At very high energy levels, the electromagnetic and weak forces were one and the same

 "There are four known forces in the universe: gravity; electromagnetism; the strong force, which binds the nuclei of atoms together; and the weak force, which causes radioactive decay. The first two forces have been known for centuries, but the other two were discovered only in the first two decades of the 20th century.
Over the next decades, physicists struggled to find a theory that would account for all the forces, or what Einstein called a theory of everything. Though there were significant discoveries, particularly of new particles with exotic names like quarks (the components of protons and neutrons in the nucleus) and leptons (which include electrons but also more esoteric particles called muons and taus), a unified theory or model remained elusive.

In 1967, Dr. Weinberg began using something called gauge theory to study the interactions in weak forces, which had not been successfully explained up to that point.
Gauge theory had been developed in the 19th century by James Clerk Maxwell, a British physicist, in his seminal work to explain electromagnetism. In the 1950s, it was used by Robert Mills and Chen Ning Yang, a Chinese American physicist, who later won the Nobel Prize, to understand strong-force interactions.
But Dr. Weinberg’s application of gauge theory to the weak force soon ran into a problem.
Electromagnetism is a force that acts at large distances, but the weak force acts only at very short distances — smaller than the nucleus of an atom. In electromagnetism, when two particles — say, electrons — collide, they exchange a massless neutral particle called a photon, which is also known as a gauge boson. If two particles collide because of the weak force, gauge theory requires — because of the short distances of the interaction — that the gauge bosons that are exchanged be massive and possibly electrically charged.
Fortunately, several years earlier, physicists had come up with a way to generate mass for gauge bosons called the Higgs Mechanism. It was named for Peter Higgs, a British physicist, and it predicted the existence of a previously unknown particle that is responsible for giving other particles their mass. The particle was given the name the Higgs boson, and its discovery, in 2012, brought Dr. Higgs and his colleague François Englert the 2013 Nobel Prize.

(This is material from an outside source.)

Compound  System  Method  Remark  A_iso(¹⁷O) [MHz]  Principal ¹⁷O HFCC (smallest in magnitude) [MHz]  Intermediate-magnitude principal value of the ¹⁷O hyperfine tensor [MHz]  Principal ¹⁷O HFCC (largest in magnitude) [MHz]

Using this new idea, Dr. Weinberg was able to create a model in which weak interactions produced massive, at least by atomic standards, gauge boson particles. He called them W and Z bosons.
His theory also predicted that in some collisions — for example, between two electrically neutral particles like a neutron and a neutrino — a neutral current, as opposed to a charged one, would be created, indicating that there had been an exchange of a Z boson.
Dr. Weinberg theorized that there was a link between the photon and the W and Z bosons, suggesting that they were created by the same force. The conclusion was that, at very high energy levels, the electromagnetic and weak forces were one and the same. It was a step on the path to the unified theory that physicists had been searching for."